The guy who ate the Art Basel banana breaks his silence: I made history
He digested the most famous piece of fruit Art Basel Miami Beach has likely ever seen.
On Saturday, artist David Datuna casually walked by Maurizio Cattelan’s “Comedian” installation at the Miami Beach Convention Center, freed the quickly ripening object held by duct tape on the wall and consumed it.
“This is an art performance,” Datuna smiled in front of shocked onlookers. “I call it ‘Hungry Artist.’”
On Monday, back home in Brooklyn, the painter held a news conference about the banana-eating, captured on video and posted to his Instagram account.

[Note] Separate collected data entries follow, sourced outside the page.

NbTi2Se6 (C2/m)

NbTi2Se6 was built from NbPt2S6 (C2/m; itself made from PtS2 by substitution) by replacing S by Se, then replacing Pt by Ti.

PBE+D3(BJ): plane-wave DFT (VASP), gave the structure

Computing times, on virtual CPUs of a shared server
Method | k-points | One run
PBE+D3(BJ) (VASP) | 9×9×4 | 2.9 min on 4 CPUs
r2SCAN+rVV10 (VASP) | 9×9×4 | 4.9 min on 8 CPUs
One run is the wall time to compute the 9-atom cell from scratch, at fixed geometry with those k-points, plus any analysis of its bands, orbitals and charges, which differs between methods.

The density of states is a broadened average over interpolated bands, and can be 20% or more from the value at the Fermi level itself.

The crystal is monoclinic (C2/m). Its primitive cell in extended XYZ format, in Å:
9
Lattice="6.6687 -1.7285 -0.2384 6.6687 1.7285 -0.2384 -2.3356 0 8.1213" pbc="T T T"
Se 4.759 0 5.339
Se 1.032 0 5.138
Se 9.97 0 2.506
Se 6.242 0 2.305
Se 1.924 0 0.118
Se 9.077 0 7.527
Nb 6.669 0 -0.238
Ti 9.56 0 5.013
Ti 1.442 0 2.632

Method | Formation energy (eV/atom) | Volume per atom (Å³) | Density of states at E_F (states/eV per atom)
PBE+D3(BJ) | −1.020 | 20.59 | 0.45

It has no band gap in PBE+D3(BJ), and the states at the Fermi level are mainly Ti d, Se p and Nb d. The tight-binding model GFN1-xTB has no result, as it relaxes the crystal to another structure.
Computed properties of ScCu2GeP (I4mm)

This crystal was modelled from YRu2GeP (I4mm) by replacing Ru by Cu, then replacing Y by Sc.

Our DFT code relaxed the cell in PBEsol, with our DFT code's soft PAW datasets, plane waves to 420 eV, Gaussian smearing of 0.1 eV. A copy was also relaxed with the machine-learned potential PET-OMat-S, r2SCAN (VASP) and MS-B86bl (VASP).

Computing times, on virtual CPUs of a shared AMD EPYC server
Method | k-points | One run
PBEsol (our DFT code) | 10×10×10 | 41 s on 1 CPU
r2SCAN (VASP) | 10×10×10 | not given
MS-B86bl (VASP) | 10×10×10 | not given
HSE06 (our DFT code) | 8×8×8 | 2.8 min on 4 CPUs
HSEsol (our DFT code) | 8×8×8 | 2.7 min on 4 CPUs
PET-OMat-S | n/a | under 1 s on 1 CPU
One run is the wall time to compute the 5-atom cell from scratch, at fixed geometry with those k-points, plus any analysis of its bands, orbitals and charges, which differs between methods.

The formation energy's elemental references include orthorhombic P. MS-B86bl is a meta-GGA “made simple”, meant for molecules on metals. The density of states is a broadened average over interpolated bands, and can be 20% or more from the value at the Fermi level itself.

Method | Formation energy (eV/atom) | Volume per atom (Å³) | Bulk modulus (GPa) | Density of states at E_F (states/eV per atom)
PBEsol | −0.499 | 14.57 | n/a | 0.47
PET-OMat-S | −0.451 | 15.09 | 109 | n/a
r2SCAN | −0.480 | 14.89 | n/a | 0.46
MS-B86bl | n/a | 14.95 | n/a | 0.47

It has no band gap in PBEsol. It has none in HSE06 or HSEsol either.

At 0 K, PET-OMat-S finds no imaginary vibration in a supercell of 40 atoms.

The crystal is tetragonal (I4mm). Its primitive cell in POSCAR format:
ScCu2GeP
1.0
0 -3.7436 0
-3.7436 0 0
1.8718 -1.8718 -5.1969
P Ge Sc Cu
1 1 1 2
Direct
0.612 0.388 0.7761
0.3878 0.6122 0.2244
0.0069 0.9931 0.9863
0.7436 0.7564 0.5129
0.2436 0.2564 0.5129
Crystal record: IrAgO3 (Fd-3m)

This crystal was derived from RuAgO3 (Fd-3m) by replacing Ru by Ir.

How was it computed?
LDA: plane-wave DFT (Quantum ESPRESSO), gave the structure
MACE-MPA-0: machine-learned potential, relaxed for itself
r2SCAN: meta-GGA DFT (VASP), at the LDA geometry

Computing times, on virtual CPUs of a shared server
Method | k-points | One run
LDA (Quantum ESPRESSO) | 6×6×6 | 2.9 min on 8 CPUs
r2SCAN (VASP) | 6×6×6 | not given
MACE-MPA-0 | n/a | under 1 s on 1 CPU
One run is the wall time to compute the 20-atom cell from scratch, at fixed geometry with those k-points, plus any analysis of its bands, orbitals and charges, which differs between methods.

A machine-learned potential finds that this structure, once disturbed, distorts and gains at least 7 meV per atom. The density of states is a broadened average over interpolated bands, and can be 20% or more from the value at the Fermi level itself.

What does the calculation predict?
Formation energy (eV/atom): LDA gives −0.748, MACE-MPA-0 gives −0.641
Volume per atom (Å³): LDA gives 12.24, MACE-MPA-0 gives 13.03
Bulk modulus (GPa): MACE-MPA-0 gives 115
Density of states within 0.4 eV of E_F (states/eV per atom): LDA gives 0.68, r2SCAN gives 0.61

It has no band gap in LDA, and the states at the Fermi level are mainly Ir d and O p.

What is known of its stability?
At 0 K, MACE-MPA-0 finds it unstable, with imaginary vibration at the zone centre (down to 43i cm⁻¹).

Where are the atoms?
The crystal is cubic (Fd-3m). Its primitive cell in POSCAR format:
IrAgO3
1.0
5.7328 2.0269 3.5106
5.7328 -4.0537 0
5.7328 2.0269 -3.5106
O Ir Ag
12 4 4
Direct
0.9546 0.5454 0.5454
0.7046 0.7046 0.2954
0.7046 0.2954 0.2954
0.9546 0.5454 0.9546
0.9546 0.9546 0.5454
0.5454 0.9546 0.5454
0.7046 0.2954 0.7046
0.2954 0.7046 0.2954
0.2954 0.2954 0.7046
0.5454 0.9546 0.9546
0.5454 0.5454 0.9546
0.2954 0.7046 0.7046
0.625 0.625 0.125
0.625 0.625 0.625
0.625 0.125 0.625
0.125 0.625 0.625
0.625 0.125 0.125
0.125 0.125 0.125
0.125 0.625 0.125
0.125 0.125 0.625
Hexagonal Pd7AuIn4 from first principles

Pd7AuIn4 was modelled from Ni7CuIn4 (P-6m2; itself made from Ni2In by substitution) by replacing Cu by Au, then replacing Ni by Pd.

How was it computed?
Structure relaxed by r2SCAN in the program VASP. Relaxed separately: PBEsol (VASP) and the machine-learned potential PET-OMat-S.

Computing times, on virtual CPUs of a shared Intel Xeon server
Method | k-points | One run
r2SCAN (VASP) | 9×9×3 | 2.2 min on 16 CPUs
PBEsol (VASP) | 9×9×3 | 2.4 min on 2 CPUs
SCAN (VASP) | 9×9×3 | 4.7 min on 16 CPUs
PET-OMat-S | n/a | under 1 s on 1 CPU
One run is the wall time to compute the 12-atom cell from scratch, at fixed geometry with those k-points, plus any analysis of its bands, orbitals and charges, which differs between methods.

A machine-learned potential finds that this structure, once disturbed, distorts and gains at least 34 meV per atom. Optical values are for the mean permittivity over polarisations, from direct transitions, broadened by 0.1 eV or more, and lack excitons, local fields and phonons. They have a k-mesh of their own (12×12×4), which can leave them a few per cent off. Free electrons have Gaussian fillings of 0.2 eV here, and an assumed damping of 0.1 eV. In tests on known metals, the reflectance of orange or red light was typically 5 points off, but up to 30 in coloured ones such as copper and gold. In tests on known crystals, the index and extinction at 193 nm were typically 0.1 off, and at times 0.6. The density of states is a broadened average over interpolated bands, and can be 20% or more from the value at the Fermi level itself.

Where are the atoms?
Hexagonal, P-6m2 (No. 187), with a = 4.560 Å, c = 11.342 Å
Pd 2g (0, 0, 0.1266), 2g (0, 0, 0.3757), 2h (1/3, 2/3, 0.2498), 1f (2/3, 1/3, 1/2)
Au 1e (2/3, 1/3, 0)
In 2i (2/3, 1/3, 0.2567), 1c (1/3, 2/3, 0), 1d (1/3, 2/3, 1/2)

What is known of its stability?
At 0 K, PET-OMat-S finds it unstable, with imaginary vibration at the zone centre (down to 33i cm⁻¹).

What does the calculation predict?
Property | r2SCAN | PBEsol | PET-OMat-S
Formation energy (eV/atom) | −0.485 | −0.451 | −0.443
Volume per atom (Å³) | 17.02 | 16.59 | 17.48
Reflectance at 589 nm (%) | 60.8 | 57.4 | n/a
Refractive index at 589 nm | 1.54 | 1.67 | n/a
Extinction coefficient at 193 nm | 1.62 | 1.68 | n/a
Bulk modulus (GPa) | n/a | n/a | 123
Density of states within 0.4 eV of E_F (states/eV per atom) | 0.34 | 0.36 | n/a

It has no band gap in r2SCAN.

Datuna said the decision to eat the banana, which had recently sold for $120,000, was spur of the moment.
The New York resident, who is originally from the country of Georgia, believes what he did was historic.
“I think this is the first one in art history when one artist eats the concept [of] another artist,” he said. “The banana is just a tool. I ate the concept of that.”

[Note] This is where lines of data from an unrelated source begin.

CdPbCu4O6 (Pmm2)

This crystal was built from CaCu2O3 (Pmmn) by replacing 50% of the Ca by Cd in an ordered pattern, then replacing Ca by Pb.

We optimised the atoms and lattice with plane-wave r2SCAN in VASP, keeping the symmetry. For comparison we relaxed it with PBEsol (Quantum ESPRESSO) and the machine-learned potential SevenNet-0.

Computing times, on virtual CPUs of a shared Intel Xeon server
Method | k-points | One run
r2SCAN (VASP) | 8×3×9 | not given
r2SCAN (GPAW) | 8×3×9 | 6.4 min on 8 CPUs
PBEsol (Quantum ESPRESSO) | 8×3×9 | not given
rMS-RPBEl (VASP) | 8×3×9 | not given
r2SCAN+D3(BJ) (VASP) | 8×3×9 | not given
SevenNet-0 | n/a | under 1 s on 1 CPU
PBEsol+DMFT (w2dynamics) | 10×10×4 | not given
One run is the wall time to compute the 12-atom cell from scratch, at fixed geometry with those k-points, plus any analysis of its bands, orbitals and charges, which differs between methods. DMFT's k-points and times are for primitive cells, which can have fewer atoms, and one run covers its bands and all the iterations of its loop.

The density of states is a broadened average over interpolated bands, and can be 20% or more from the value at the Fermi level itself.

Method | Formation energy (eV/atom) | Volume per atom (Å³) | Bulk modulus (GPa) | Density of states within 0.4 eV of E_F (states/eV per atom)
r2SCAN | −0.847 | 12.91 | n/a | 0.31
PBEsol | −0.715 | 12.72 | n/a | 0.31
SevenNet-0 | −0.717 | 13.52 | 65 | n/a

It has no band gap in r2SCAN, and the states at the Fermi level are mainly Cu d and O p. The hybrid HSE06 in the program VASP has no result, as it failed a test of convergence. Dynamical mean-field theory (PBEsol+DMFT in w2dynamics; U = 9.4 eV and J = 0.98 eV on Cu d; a static U of 8 eV on O p) describes the paramagnet at 600 K. Such results depend on U and J, and a gap is typically 0.6 eV off. The paramagnet is an insulator, whose states are 61% Cu d just below the gap and 78% just above. It has a gap of about 1.6 eV and unscreened d moments of up to 0.8 μB.

At 0 K, SevenNet-0 finds no imaginary vibration in a supercell of 48 atoms.

The crystal is orthorhombic, Pmm2 (No. 25), with a = 3.977 Å, b = 10.470 Å, c = 3.721 Å. Its sites are O 1b (0, 1/2, 0.238), 1c (1/2, 0, 0.875), 2g (0, 0.1564, 0.569), 2h (1/2, 0.3134, 0.380); Cd 1a (0, 0, 0.126); Pb 1d (1/2, 1/2, 0.878); Cu 2g (0, 0.3256, 0.381), 2h (1/2, 0.1531, 0.611).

Saturday’s expensive chowdown occurred two days after the Emmanuel Perrotin art gallery sold another edition of “Comedian” for $120,000.

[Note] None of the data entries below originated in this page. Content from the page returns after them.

Trigonal SrTiBr6 from first principles

SrTiBr6 was modelled from SrTiF6 (R-3m) by replacing F by Br.

Method
The geometry is from r2SCAN (our DFT code, 500 eV cutoff) under symmetry constraints. Single-point runs followed with the hybrid HSE06 (Quantum ESPRESSO). Values from PBEsol (our DFT code) follow a separate relaxation.

Computing times, on virtual CPUs of a shared AMD EPYC server
Method | k-points | One run
r2SCAN (our DFT code) | 5×5×5 | 43 s on 1 CPU
PBEsol (our DFT code) | 5×5×5 | 28 s on 1 CPU
r2SCAN (our DFT code, second run) | 5×5×5 | 31 s on 1 CPU
HSE06 (Quantum ESPRESSO) | 3×3×3 | not given
DD-RSH-CAM (our DFT code) | 3×3×3 | 88 s on 1 CPU
One run is the wall time to compute the 8-atom cell from scratch, at fixed geometry with those k-points, plus any analysis of its bands, orbitals and charges, which differs between methods. One run of DD-RSH-CAM (our DFT code) leaves out the run for its permittivity.

The cell's proportions changed by 64% as it relaxed. The formation energy's elemental references include the Br2 molecule.

Structure
The crystal is trigonal (R-3m). Its primitive cell in fractional coordinates:
a, b, c = 7.548, 7.548, 7.548 Å; α, β, γ = 109.63°, 109.63°, 109.63°
Br 0.7913 0.5025 0.7913
Br 0.2087 0.4975 0.2087
Br 0.7913 0.7913 0.5025
Br 0.2087 0.2087 0.4975
Br 0.5025 0.7913 0.7913
Br 0.4975 0.2087 0.2087
Ti 0.5 0.5 0.5
Sr 0 0 0

Properties
Property | r2SCAN | HSE06 | PBEsol
Band gap (eV) | 1.74 | 2.60 | 1.46
Formation energy (eV/atom) | −1.807 | n/a | −1.631
Volume per atom (Å³) | 41.14 | n/a | 40.98
Mean static permittivity | 6.0 | n/a | 6.2
Harmonic-mean electron mass (m_e) | 2.904 | n/a | 2.455
Harmonic-mean hole mass (m_e) | 3.19 | n/a | n/a

In r2SCAN the gap is indirect; the valence edge is mainly Br p; the conduction edge is mainly Ti d. The hybrid DD-RSH-CAM in our DFT code disagrees on the band gap, giving 4.52 eV. WC in the program Quantum ESPRESSO disagrees on the volume per atom, giving 45.42 Å³.

Stability
At 0 K, r2SCAN finds a vibration that is very soft or unstable.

Crystal record: Mg2RhAlIn2 (C2/m)

This crystal was modelled from Mg2RhAl3 (R-3m) by replacing 66.7% of the Al by In in an ordered pattern.

How was it computed?
We optimised the atoms and lattice with plane-wave r2SCAN, keeping the symmetry. For comparison we relaxed it with the hybrid HSE06, PBEsol and the machine-learned potential PET-MAD-S 1.6.

Computing times, on virtual CPUs of a shared Intel Xeon server
Method | k-points | One run
r2SCAN | 10×10×10 | 2.4 min on 2 CPUs
PBEsol | 10×10×10 | 2.1 min on 1 CPU
HSE06 | 8×8×8 | 75 s on 8 CPUs
PET-MAD-S 1.6 | n/a | under 1 s on 1 CPU
One run is the wall time to compute the 6-atom cell from scratch, at fixed geometry with those k-points, plus any analysis of its bands, orbitals and charges, which differs between methods.

A machine-learned potential finds that this structure, once disturbed, distorts and gains at least 78 meV per atom. HSE06 tends to make a metal's bands too wide and its moments too large, so a GGA is often nearer to measurement. The density of states is a broadened average over interpolated bands, and can be 20% or more from the value at the Fermi level itself.

What does the calculation predict?
Formation energy (eV/atom): r2SCAN gives −0.256, HSE06 gives −0.305, PBEsol gives −0.220, PET-MAD-S 1.6 gives −0.273
Volume per atom (Å³): r2SCAN gives 19.52, HSE06 gives 19.59, PBEsol gives 19.33, PET-MAD-S 1.6 gives 19.42
Bulk modulus (GPa): PBEsol gives 80, PET-MAD-S 1.6 gives 84
Density of states within 0.4 eV of E_F (states/eV per atom): r2SCAN gives 0.34, HSE06 gives 0.30, PBEsol gives 0.37
Shear modulus (GPa): PBEsol gives 33, PET-MAD-S 1.6 gives 41
Debye temperature from elasticity (K): PBEsol gives 294, PET-MAD-S 1.6 gives 330

It has no band gap in r2SCAN. It has none in HSE06 either.

What is known of its stability?
At 0 K, r2SCAN finds it unstable, with imaginary vibration at the zone centre (down to 63i cm⁻¹).

Where are the atoms?
The crystal is monoclinic (C2/m). Its primitive cell in extended XYZ format, in Å:
6
Lattice="2.9386 1.5737 4.2837 -2.9386 1.5737 4.2837 0 -3.0874 4.2616" pbc="T T T"
Mg 0 -0.081 4.757
Mg 0 0.141 8.073
Al 0 -1.544 2.131
In 1.469 0.787 2.142
In -1.469 0.787 2.142
Rh 0 0 0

There are no hard feelings.
“He did not destroy the artwork. The banana is the idea,” Lucien Terras, the gallery’s director of museum relations, told the Miami Herald.
What has the most value is the perishable object’s certificate of authenticity, Terras added.
Meanwhile, Miami couple Billy and Beatrice Cox purchased the third edition of Maurizio Cattelan’s “Comedian” for $120,000, according to a member of the Cox family.
The Cox couple, members of the family that sold Dow Jones Co. to Rupert Murdoch in 2007, originally had the same reaction as most when they saw the banana stuck to the wall of the Perrotin booth at Art Basel Miami Beach last week.
“At first they had the same reaction as other people had,” the Cox family member told the Miami Herald. “Then they fell in love with it and thought it will be a part of art history.”
The Cox couple, who have been collecting art for more than two decades, plan to loan the controversial work to a major museum in an effort to attract new generations. They also pledge to donate the work at a later date.
“We see the piece as a unicorn in the art world, and bought it to ensure that it would be accessible to the public forever, to fuel debate and provoke thoughts and emotion in a public space in perpetuity,” the Cox family stated in a press release. “At Art Basel there have been many multimillion-dollar pieces that have been bought and sold with less fanfare, yet people who usually would not have been so interested in art wanted to see ‘the banana.’ It has opened the floodgates and morphed into an important debate about the value that we place on works of art and objects in general.”